The Boston Phoenix
May 20 - 27, 1999

[Dr. Lovemonkey]

by Rudy Cheeks


[Dr. Lovemonkey] Dear Dr. Lovemonkey,

I am in love with this girl, Sam. When I first started dating her, I was in eighth grade. I am in 10th grade now. We broke up last year, when I was stupid. Now I really want her back, and I don't know how to get her back. We are friends, but it isn't the way it used to be. I love this girl and I will do anything to get her back. Please help me.

-- Rob

Dear Rob,

Glad to hear that upon advancing into the 10th grade you feel you've evolved out of the World of the Stupid. I must caution you, however, that the World of Stupid has many mansions and, in those mansions, many rooms. Much to his chagrin, even Dr. Lovemonkey sometimes finds himself ensconced in one of those rooms. Although it is located in a different mansion than his eighth, ninth and 10th grade Stupid Rooms, it is, nonetheless, situated in a territory clearly identifiable as part of the Realm of Moron. I like to call this, "the human condition." As you progress through life, you will discover that Dr. Lovemonkey has just revealed to you an unpleasant truth.

That said, it is difficult to offer any specific advice to you. Your strategy in attempting to win back your former girlfriend may be linked to your own personal History of Stupid. In other words, what was it that precipitated the break-up? Was it something along the lines of, "I don't have time for you now, Sam, because my priorities demand that I be present at the video game arcade in order to bond with my male mall rat amigos?" Or did you dis her in some other unspecified way?

Since you are still friends, it is incumbent that you display for her all the ways in which you have changed and matured since ninth grade. This can best be achieved by continuing to remain Sam's friend and showing her that you like her, care about her and are interested in what she thinks and does. This may not appear to be a detailed program for reclaiming her heart, but it is the essence of what a healthy relationship should be.
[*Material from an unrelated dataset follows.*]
Simulation summary

Formula; System; Method; Remark; High-frequency relative permittivity ε∞ perpendicular to c; ε∞ parallel to c
hexagonal wurtzite GaN having Mg on 6.25% of its cation sites and compensating vacancies on 2.08% of its N sites; relaxed lattice parameters and positions (zero stress), one Ga₄₅Mg₃N₄₇ SQS, no configurational averaging; r2SCAN; the same calculation in r2SCAN+rVV10 missed its lab check; 5.48; 5.72
wurtzite GaN alloyed with B at 20.8% of the cation sites; relaxed lattice parameters and positions (zero stress), one Ga₃₈B₁₀N₄₈ SQS, no configurational averaging; r2SCAN; the same calculation in r2SCAN+rVV10 missed its lab check; 5.32; 5.56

If Sam is interested in a good and healthy relationship, she should be gratified, if not impressed, by your constancy and improved values. Realize that there is no surefire way to re-kindle a past romance, but if the break-up was due to your own mistakes, the best thing you can do is to show her that you have changed. Good luck.

Dear Dr. Lovemonkey,

I am 29-year-old single male. In the past few years, I have dated a few women, but nothing has really "clicked" for me. Here is the situation: I'm a dentist with my own practice. I find one of my single, female clients to be quite attractive, and would be interested in asking her out, but I am concerned about the appropriateness of dating a client. There isn't any law against this, but would this be considered some sort of a breach of etiquette or ethics?

-- Doctor Lonely

Dear Doctor Lonely,

It is refreshing, if not actually startling, to hear from someone concerned with the notion of old-fashioned restraint. The mere fact that you are cognizant of the concept of "appropriate behavior" makes you a throwback, and Dr. Lovemonkey congratulates you on having, against all odds, developed the near-forgotten character trait of circumspection.

The scenario that you have described might have a hint of scandal associated with it if we were talking about, say, Greenwich, Connecticut, circa 1952, but this is not the case. In times past, there was a far more rigid protocol associated with dating rituals. My observation of present day standards indicates that times have changed. They have this thing called "the personals" where people actually place advertisements for themselves in order to meet others. There are actual scientific studies that indicate that this modern day approach has even resulted in a number of successful unions. Even a former inamorata of Dr. Lovemonkey's has experienced a happy marriage of at least a decade's length by utilizing this vehicle.

In other words, I see no reason why you shouldn't pursue a client. When asking her out on the date, though, it would behoove you to indicate to her that this is rare and unusual behavior for you. By doing so you will reveal to her your "old-school" sense of propriety -- something that translates as "charming" in Dr. Lovemonkey's book, anyway -- as well as make plain to her that you find her very special indeed.

Depending upon whether or not your practice has a "small town" feel to it, this might also serve to prevent any potential gossip among your other female clients that you are some sort of swinging dental Lothario. I mention this because, for many people, real life and the movies are indistinguishable and there is some history to the philandering dentist stereotype. Just off the top of my head, I offer the 1985 Susan Sarandon vehicle, Compromising Positions and 1969's Cactus Flower, featuring Walter Matthau in another of his patented untrustworthy roles.